§ **Brief**:
Nothing but the lines from the one containing "SCAN0 results" to the end of the data should be returned, each exactly as written.

§ **Records provided**:
◇ ◇ ◇ ◇ ◇ ◇ ◇

First-principles data

## Mg<sub>2</sub>CuInSe<sub>4</sub> (I-4, #82), external pressure of 6 GPa
GLLB-SC results
theoretical VBM–CBM gap: 2.63 eV

## Hf2SSeTe2 (No. 25), at p = 0.5 GPa
DFT-r2SCAN results
theoretical VBM–CBM gap: 0.00 eV

## Ti<sub>2</sub>Mn<sub>4</sub>Al<sub>3</sub> (P-3m1, #164)
vdW-DF-C09 results
theoretical VBM–CBM gap: 0.00 eV

## Cs<sub>2</sub>SnCl<sub>6</sub> (I4/mmm, #139), input structure in space group P21/c
vdW-DF-cx results
theoretical VBM–CBM gap: 2.68 eV
experimental value: Cs2SnCl6 (vacancy-ordered double perovskite, Fm-3m): band gap 3.9 eV

## Sr<sub>2</sub>AgO<sub>2</sub>I (R-3m, #166)
DFT-HSE06 results
theoretical VBM–CBM gap: 3.80 eV

## KHSO3 (P-1), on the lattice of KHSeO3
DFT-HSE06 results
theoretical VBM–CBM gap: 6.41 eV

## UCuGe (P-6m2, #187)
rVV10 results
theoretical VBM–CBM gap: 0.00 eV

## Cd<sub>5</sub>Zn<sub>2</sub>Se<sub>3</sub>Te<sub>4</sub> (R3m, #160), +3.38% shear, axes [1-100] and [11-20]
WC results
remark: doubtful: the gap is so narrow that the bands may be crossed or inverted
theoretical VBM–CBM gap: 0.11 eV

## Cd8Mg2SeSTe8 (P1), at p = 1.5 GPa
DFT-HSE06 results
theoretical VBM–CBM gap: 1.80 eV

## BaCa3O4 (Cmmm), at 6 GPa
HSE12s results
theoretical VBM–CBM gap: 4.48 eV

## rocksalt YN (Fm-3m, #225), (110)-plane biaxial strain: +0.8%
DFT-HSE06 results
theoretical VBM–CBM gap: 1.07 eV
experimental value: unstrained YN (Fm-3m): band gap 1.5 eV

## C<sub>7</sub>H<sub>8</sub>O<sub>2</sub>Te (P-1, #2), uniaxial [010] strain of +0.75%
HSEsol results
theoretical VBM–CBM gap: 2.96 eV

## HgCd<sub>3</sub>S<sub>4</sub> (R3m, #160), with the lattice vectors of HgZn<sub>3</sub>S<sub>4</sub>
DD-r2SCANH results
theoretical VBM–CBM gap: 2.07 eV

## PtTi (R-3m, #166)
EV93 results
theoretical VBM–CBM gap: 0.00 eV

## Cd<sub>4</sub>Zn<sub>2</sub>S<sub>3</sub>Te<sub>3</sub> (P3m1, #156)
DFT-HSE06 results
theoretical VBM–CBM gap: 1.00 eV

## SrGaTaO5 (C2/c)
DFT (LDA) results
theoretical VBM–CBM gap: 3.49 eV

## HfO<sub>2</sub> (Pbcn, #60), uniaxial [001] strain of +1.5%
DFT-HSE06 results
theoretical VBM–CBM gap: 6.30 eV
experimental value: unstrained HfO2 (phase not stated): band gap 5.5 eV (approximate)

## Hf<sub>5</sub>Te<sub>4</sub> (I4/m, #87), +1.5% shear, axes [001] and [100]
DFT-PBEsol results
theoretical VBM–CBM gap: 0.00 eV

## W2SeTe3 (Pm), +1.5% biaxial strain in the (001) plane
r2SCAN+D3(BJ) results
theoretical VBM–CBM gap: 0.00 eV

## Ni3PdSn3 (Cm)
DFT-r2SCAN results
theoretical VBM–CBM gap: 0.00 eV

## Ti2MoWAg6Al6 (Fmmm), ε_[010] = +2.4%, uniaxial
WC results
theoretical VBM–CBM gap: 0.00 eV

## K<sub>2</sub>AlInSb<sub>2</sub> (Cm, #8)
TPSSh results
theoretical VBM–CBM gap: 0.81 eV

## GeI<sub>2</sub> (P6<sub>3</sub>mc, #186)
DFT-HSE06 results
theoretical VBM–CBM gap: 2.59 eV
experimental value: GeI2 (P-3m1): band gap 2.59 eV (optical measurement)

## FeIr<sub>3</sub> (I4/mmm, #139)
DFT-HSE06 results
theoretical VBM–CBM gap: 0.00 eV

## Sr<sub>2</sub>ZrTiO<sub>6</sub> (Fm-3m, #225)
HISS results
theoretical VBM–CBM gap: 4.77 eV

## SrAu<sub>2</sub> (P6/mmm, #191)
HSE12s results
theoretical VBM–CBM gap: 0.00 eV

## ThNI (P4/nmm)
rev-vdW-DF2 results
theoretical VBM–CBM gap: 2.58 eV

## Pb<sub>3</sub>MgS<sub>4</sub> (P4/mmm, #123), (001)-plane biaxial strain: +1%
SCAN0 results
theoretical VBM–CBM gap: 1.74 eV

## AlSCl (R3m, #160)
DD-r2SCANH results
theoretical VBM–CBM gap: 6.11 eV

## Ir<sub>5</sub>Pd (P4/mmm, #123), with the lattice vectors of Pt<sub>5</sub>Pd
HISS results
theoretical VBM–CBM gap: 0.00 eV

## Rb<sub>2</sub>KAg<sub>3</sub>Sb<sub>2</sub> (R-3m, #166)
GW (G0W0 from r2SCAN) results
theoretical VBM–CBM gap: 1.94 eV

## WRu<sub>3</sub>CoSi<sub>5</sub> (P4mm, #99), (001) plane strained biaxially by +2.4%, remaining dimensions unchanged
HSE12s results
theoretical VBM–CBM gap: 0.00 eV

◇ ◇ ◇ ◇ ◇ ◇ ◇

§ **Response**:
SCAN0 results
theoretical VBM–CBM gap: 1.74 eV

## AlSCl (R3m, #160)
DD-r2SCANH results
theoretical VBM–CBM gap: 6.11 eV

## Ir<sub>5</sub>Pd (P4/mmm, #123), with the lattice vectors of Pt<sub>5</sub>Pd
HISS results
theoretical VBM–CBM gap: 0.00 eV

## Rb<sub>2</sub>KAg<sub>3</sub>Sb<sub>2</sub> (R-3m, #166)
GW (G0W0 from r2SCAN) results
theoretical VBM–CBM gap: 1.94 eV

## WRu<sub>3</sub>CoSi<sub>5</sub> (P4mm, #99), (001) plane strained biaxially by +2.4%, remaining dimensions unchanged
HSE12s results
theoretical VBM–CBM gap: 0.00 eV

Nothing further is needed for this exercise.